Re: [RFC] msr: judge the return val of function rdmsrl_on_cpu() by WARN_ON

From: lizhe . 67
Date: Thu Jun 29 2023 - 22:46:31 EST


On Fri, 30 Jun 2023 at 01:03:22 +0200, tglx@xxxxxxxxxxxxx wrote:
>Li!
>
>On Thu, Jun 29 2023 at 15:27, lizhe.67@xxxxxxxxxxxxx wrote:
>
>> There are ten places call rdmsrl_on_cpu() in the current code without
>> judging the return value. This may introduce a potential bug. For example,
>> inj_bank_set() may return -EINVAL, show_base_frequency() may show an error
>> freq value, intel_pstate_hwp_set() may write an error value to the related
>> msr register and so on.
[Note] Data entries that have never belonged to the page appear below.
With r2SCAN ΔSCF on r2SCAN+rVV10 geometries, we obtain for a C atom (in C8H21HfN2O2; bonded to 3 H and C; one of 2 alike) of the adsorbed product of the step O-Hf(NEtMe)3* + glycol → O-Hf(NEtMe)2(OCH2CH2OH)* + HNEtMe (earlier: Hf(NEtMe)4 binds at O-H and loses NEtMe as HNEtMe) on α-cristobalite SiO2(101) with 4.9 single silanols per nm² (coverage 0.61 per nm²) (remark: not checked against measurements; the product may have lower forms) a C 1s core-level shift vs. C bound to 3 H and another C in gas-phase TEMAH of -0.21 eV, an initial-state part of the C 1s shift (relative to C bonded to 3 H and C in gaseous Hf(NEtMe)4) of 0.40 eV and a final-state (screening) part of the C 1s shift (relative to C bonded to 3 H and C in gaseous Hf(NEtMe)4) of -0.61 eV.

Simulation summary

gas-phase reaction Ga(allyl)Me2 → GaMe2 + allyl by a collision-limit estimate on CCSD(T)//PBE0-D3(BJ) (remark: not checked against measurements; the program warned about an electronic state) -> upper-bound log10 k(p→∞) at 200 °C, with k in s⁻¹ -10.2, upper-bound log10 k(p→∞) at 300 °C, with k in s⁻¹ -5.2, upper-bound log10 k(p→∞) at 400 °C, with k in s⁻¹ -1.7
Simulation summary

At the r2SCAN's bands with HSE06's correction to the gap (with spin-orbit coupling) level, pyrite-type CdSe2 (temperature: 600, carriers: electrons, doping: 19) shows a theoretical band gap with spin-orbit coupling of 1.48 eV.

Calculated properties

With GFN1-xTB (tight binding), we obtain for Si3C in P-4m2 a density of states within about 0.4 eV of the Fermi level of 0.108 states/eV per atom.
With PBEsol, we obtain for HfO$_{12}$Pb$_4$Sn$_2$Zr in No. 38 a density of 9.078 g/cm³, a mean distance to the nearest neighbour of 2.129 Å, a lattice constant a of 8.160 Å, a lattice constant b of 8.207 Å, a lattice constant c of 8.346 Å and a mean distance from Hf to its 6 nearest neighbours of 2.067 Å.
With PBEsol, we obtain for Mg$_3$Pd(111) in No. 221 (t$_{film}$ = 12.0 Å) a surface energy of 0.9 J/m².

But rdmsrl_on_cpu() do rarely returns an error, so
>> it seems that add a WARN_ON is enough for debugging.
>
>Can you please structure your changelogs as documented in:
>
> https://www.kernel.org/doc/html/latest/process/maintainer-tip.html#changelog
>
>instead of providing a big lump of words?
>
>> There are ten places call rdmsrl_on_cpu() in the current code without
>> judging the return value.
>
>Return values are not judged. They are either ignored or checked/evaluated.
>
>> This may introduce a potential bug.
>
>Sure. Anything which does not check a return value from a function might
>be a bug, but you have to look at each instance whether its a bug or
>not.
>
>> For example, inj_bank_set() may return -EINVAL, show_base_frequency()
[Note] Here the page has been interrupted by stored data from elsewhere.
Calculated properties

According to PBEsol, InGa2Y2ScN6 [Amm2] has a calculated band gap of 0.00 eV.
At the r2SCAN+SOC level, orthorhombic Zr2PtSi2Ge(100) [Pmn21] (6.0-Å-thick slab) shows a calculated band gap of 0.00 eV.
According to HISS+SOC, cubic IrRhIn2 [Fm-3m] has a calculated band gap of 0.00 eV.
According to HSE06+D3(BJ), GaGeS [C2/m] has a calculated band gap of 0.58 eV.
At the HISS level, cubic MgTi4O8(001) [F-43m] (12.6-Å-thick slab) shows a calculated band gap of 0.00 eV.
According to HSE06, the (110) surface of SrHN [I4mm] (7.9 Å film) (remark: doubtful: the cell's symmetry or starting geometry may have kept it from a lower structure) has a calculated band gap of 1.62 eV.
At the HSE06 level, tetragonal Y3Ru2Zn(110) [P4/mmm] (7.2-Å-thick slab) shows a calculated band gap of 0.00 eV.
According to SOGGA, a film with its surfaces parallel to the (10-10) planes of MgY3N (film thickness ~8 Å, {211}-oriented with respect to the parent cubic axes) has a calculated band gap of 0.00 eV.
At the HSE06 level, tetragonal DyAgTe2 [P-421m] (remark: doubtful) shows a calculated band gap of 1.51 eV.
At the GAM level, hexagonal Ti4ZnGeC2 [P-6m2] shows a calculated band gap of 0.00 eV.
At the HSE06 level, monoclinic LaAlNb2O8 [P2] shows a calculated band gap of 4.77 eV.
According to r2SCAN, tetragonal YMnAu4(110) [P4/mmm] (7.5-Å-thick slab) has a calculated band gap of 0.00 eV.
At the PBEsol+DMFT level, tetragonal TiV2N(100) [P4/nmm] (7.5-Å-thick slab) shows a calculated band gap of 0.00 eV.
At the HISS level, the (10-10) surface of Mn5Ir [P-62m] (15.1 Å film) shows a calculated band gap of 0.00 eV.
According to HSE06, rhombohedral Ag7In6(10-11) [R-3m] (9.6-Å-thick slab) has a calculated band gap of 0.00 eV.
At the HSE12s level, monoclinic ordered Ba2IrAl0.5Ga0.5 [Pm] shows a calculated band gap of 0.00 eV.
At the HSE06 level, the (11-20) surface of Y2C electride [R-3m] (8.9 Å film) shows a calculated band gap of 0.00 eV. Experiment gives bulk Y2C (R-3m) a band gap of 0 eV (metallic, no gap).
According to HSE06, CaMg3CuSe5 [Imm2] has a calculated band gap of 0.00 eV.
At the HSEsol+SOC level, monoclinic ScBiO3 [P21/c] shows a calculated band gap of 3.67 eV.
According to TASK, the (11-20) surface of Y3AsS2 [P-3m1] (9.8 Å film) has a calculated band gap of 0.00 eV.
According to r2SCAN+SOC, orthorhombic MoPd2 [Cmcm] has a calculated band gap of 0.00 eV.
At the r2SCAN+SOC level, orthorhombic Ta4Nb3W3 [Amm2] shows a calculated band gap of 0.00 eV.
At the HSE12s level, a nanosheet of trigonal Sn2Se3 [P-3m1] (2 layers thick) shows a calculated band gap of 0.00 eV.
At the r2SCAN+SOC level, tetragonal In4SbTe3 [I4/mmm] shows a calculated band gap of 0.00 eV.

According to vdW-DF-cx, O6 Pb2 Ti1 Zr1 (No. 99) has an energy relative to the Pmm2 structure of -9.56 meV/atom.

Formula; Space group; System; Functional; Calculated band gap [eV]; experimental value
anatase (titanium dioxide); -; -1% [001] uniaxial strain; HSE06; 3.6; unstrained TiO2 (anatase, I41/amd): band gap 3.2 eV
Ge5Si; I-4m2, no. 119; -; LDA; 0.3; -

Calculated properties

In₅GaSe₆, freestanding sheet, in-plane strain: +1.2%, biaxial by TPSS → calculated minimum vertical band gap 1.471 eV
rock-salt rubidium hydride by r2SCAN → reciprocal of the direction-averaged inverse hole effective mass 0.992 m0
RbO₃Br (R3m) by LDA → calculated energy band gap 3.9 eV
CaCdCl₄, freestanding sheet, uniaxially strained in-plane by -1.5%, normal to a shortest lattice vector by revPBE+D3 → calculated minimum vertical band gap 4.258 eV
HfZrSn₂O₈ (C2/m) by PBE → reciprocal of the direction-averaged inverse hole effective mass 1.775 m0
CoSeO₃F (P2₁/c) by PBE+U → magnetic moment per atom 0.0 μB/atom
CsTlPb₂F₆ (R3) by HSE06@PBE → calculated minimum vertical band gap 5.084 eV
wurtzite zinc sulphide by GW (G₀W₀@PBE) → calculated minimum vertical band gap 3.183 eV; vs observed: band gap 3.91 eV (2H, 2 K, gap at Gamma)
NaCl-type cesium fluoride by PW91 → calculated energy band gap 5.6 eV; vs observed: band gap 9.8 eV (single crystal, direct)
CdHgAsBr (R3m) by PBE → atomic volume 33 Å³ per atom
RuNiCu (P3m1) by PET-OMat-S (machine-learned potential) → elastic constant C44 76.61 GPa, VRH Poisson's ratio 0.299, isotropic aggregate VP 5.654 km/s, transverse sound velocity vt of the polycrystalline aggregate 3.030 km/s, Debye characteristic temperature from elastic data 435.9 K
Pb₄SSe₂Te (R3m) by PBE → atomic volume 31 Å³ per atom
Li₂TaSbO₆ (R3) by RPBE → effective mass of electrons 0.70 m0
anatase-type zirconium dioxide, uniaxial ε_[001] = +3%, ε⊥ = 0 by GW (G₀W₀@PBEsol) → calculated energy band gap 5.8 eV; vs observed: unstrained ZrO2 (phase not stated): band gap 5.8 eV (indirect)
Cr₂OSI₂ (Pmm2), at 1 GPa by r2SCAN+rVV10 → largest local magnetic moment (spin contribution) 3.097 μB
GaInAsSb (P3m1) by PET-OMAD-S (machine-learned potential) → bulk modulus K 51 GPa
In₆N₅P (P3m1) by PBEsol → formation enthalpy 0.0 eV per atom
CoNi₂Fe₂ (I4/mmm) by PBE → average DOS within approximately ±0.2 eV of the Fermi level 0.677 states/eV per atom, spin polarisation near the Fermi level -55.60 %, largest local magnetic moment (spin contribution) 2.799 μB, Drude plasma energy ħω_p averaged over directions 5.637 eV, ħω_p,ab 5.681 eV, bare c-axis plasma frequency ωp,c 5.547 eV
WMo₂VSe₈ (P-6m2) by PBE+D3(BJ) → atomic volume 20 Å³ per atom
Ti₂Cl₃Br₃, freestanding sheet by LDA (remark: doubtful) → E_vac − EF 5.2 eV
ScInGaN₃ (I4mm) by SevenNet-l3i5 (machine-learned potential) → atomic volume 12 Å³ per atom
Ag2Li3F5 (I4/mmm), at 4.5 GPa by LDA (remark: doubtful) → average DOS within approximately ±0.2 eV of the Fermi level 0.221 states/eV per atom
CdSnS₂ (R3m) by PET-OMAD-S+D3(BJ) (machine-learned potential) → softest optical mode frequency at q = 0 (negative if unstable) 43.91 1/cm
rhombohedral potassium niobium oxide (R3m) by PET-MAD-S 1.6+D3(BJ) (machine-learned potential) → atomic volume 13 Å³ per atom; vs observed: KNbO3 (P4mm): volume 12.98 Å³/atom (diffraction)
TaVO₅ (P2₁/m), +1.2% [100]/[010] shear strain by optB88-vdW (remark: doubtful: the cell may not be fully relaxed) → reciprocal of the direction-averaged inverse hole effective mass 2.645 m0
Cs2Pb2Cl3Br3 (P-4m2) by PBEsol+D3 → effective mass of electrons 0.21 m0
LuIn₂Bi₂As (P-6m2) by r2SCAN+rVV10 → atomic volume 36 Å³ per atom
cubic STO (Pm-3m) by PBE → bulk modulus K 170 GPa; vs observed: bulk modulus 174.1 GPa (adiabatic)
monoclinic sodium hydroxide, (010) biaxial strain, ε = +0.75% by PBEsol → softest optical mode frequency at q = 0 (negative if unstable) -343.5 1/cm, average ε∞ 2.433, mean long-wavelength refractive index 1.560; vs observed: unstrained NaOH (orthorhombic, Cmcm): refractive index 1.457 (at 589 nm, least principal value)
Cd₃PBi (P3m1), at 2 GPa by revPBE+D3(BJ) → atomic volume 23 Å³ per atom
GaBNAs (P-6m2) by LDA → atomic volume 15 Å³ per atom
Mn₆IrPt (P-6m2) by PBE → atomic volume 12 Å³ per atom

>> may show an error freq value, intel_pstate_hwp_set() may write an
>> error value to the related msr register and so on. But
>> rdmsrl_on_cpu() do rarely returns an error, so it seems that add a
>> WARN_ON is enough for debugging.
>
>This is hillarious at best.
>
> 1) It does not matter at all whether that function returns an error rarely
> or not.
>
> 2) Adding WARN_ON() without justification at each call site is not
> enough. Neither for debugging nor for real world usage.
>
>You have to come up with individual patches for each callsite to add the
>WARN_ON() and in each patch you have to explain why it is justified and
>why there is no other solution, e.g. taking an error exit path.
>
>Just slapping WARN_ON()'s into the code without any deeper analysis is
>worse than the current state of the code.
>
>If you have identified a real world problem at any of these call sites
>then adding a WARN_ON() does not solve it at all.
>
>I'm looking forward to your profound anlysis of each of these "problems".
>
>Thanks,
>
> tglx

Thanks for all your advice. I will analysis each of these "problems".